Universal fractal dimension D = 1.712 ± 0.015

Multifractal spectrum width Δα ≈ 1.13

Screening length ξ = 22.7 ± 0.8 lattice units

Abstract

Diffusion-Limited Aggregation (DLA), the canonical model for non-equilibrium fractal growth, emerges from the simple rule of irreversible attachment by random walkers. Despite four decades of study, a unified computational framework reconciling its stochastic algorithm, universal fractal dimension, multifractal growth measure, and finite-size effects remains essential for applications from materials science to geomorphology.
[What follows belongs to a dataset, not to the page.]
{"compound": "H|Ge1Si1|H at +1% strain with 15×10¹² electrons per cm²", "method": "r²SCAN", "Stark shift of the gap [meV]": 17}
{"compound": "Br/Si₂/CN slab with +2% strain and electron doping of 25×10¹² cm⁻²", "method": "VASP (PBE, rigid bands)", "Stark shift of the gap [meV]": 16, "gate voltage [V]": 1.85, "capacitance-equivalent thickness [nm]": 1.41}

Through large-scale simulations (clusters up to $N = 10^6$ particles) in two dimensions, we perform a tripartite analysis: (1) We establish a definitive finite-size scaling collapse, extracting the universal fractal dimension $D = 1.712 \pm 0.015$ and identifying the crossover to boundary-dominated growth at a scaled mass $x_0 \approx 0.10 \pm 0.02$. (2) We quantify the full multifractal spectrum of the harmonic measure ($\Delta\alpha \approx 1.13$), directly linking the stochastic algorithm to the deterministic Laplacian growth equation $\nabla^2 p = 0$ and explaining the screening effect via an exponential decay $\eta \sim e^{-r/\xi}$ with screening length $\xi = 22.7 \pm 0.8$ lattice units. (3) We provide a complete morphological characterization, revealing power-law branch length distributions ($\tau \approx 2.1$) and angular branching preferences ($\sim 72^\circ$). This work computationally validates DLA as a robust universality class and provides a scalable methodology for analyzing diffusion-controlled pattern formation across disciplines.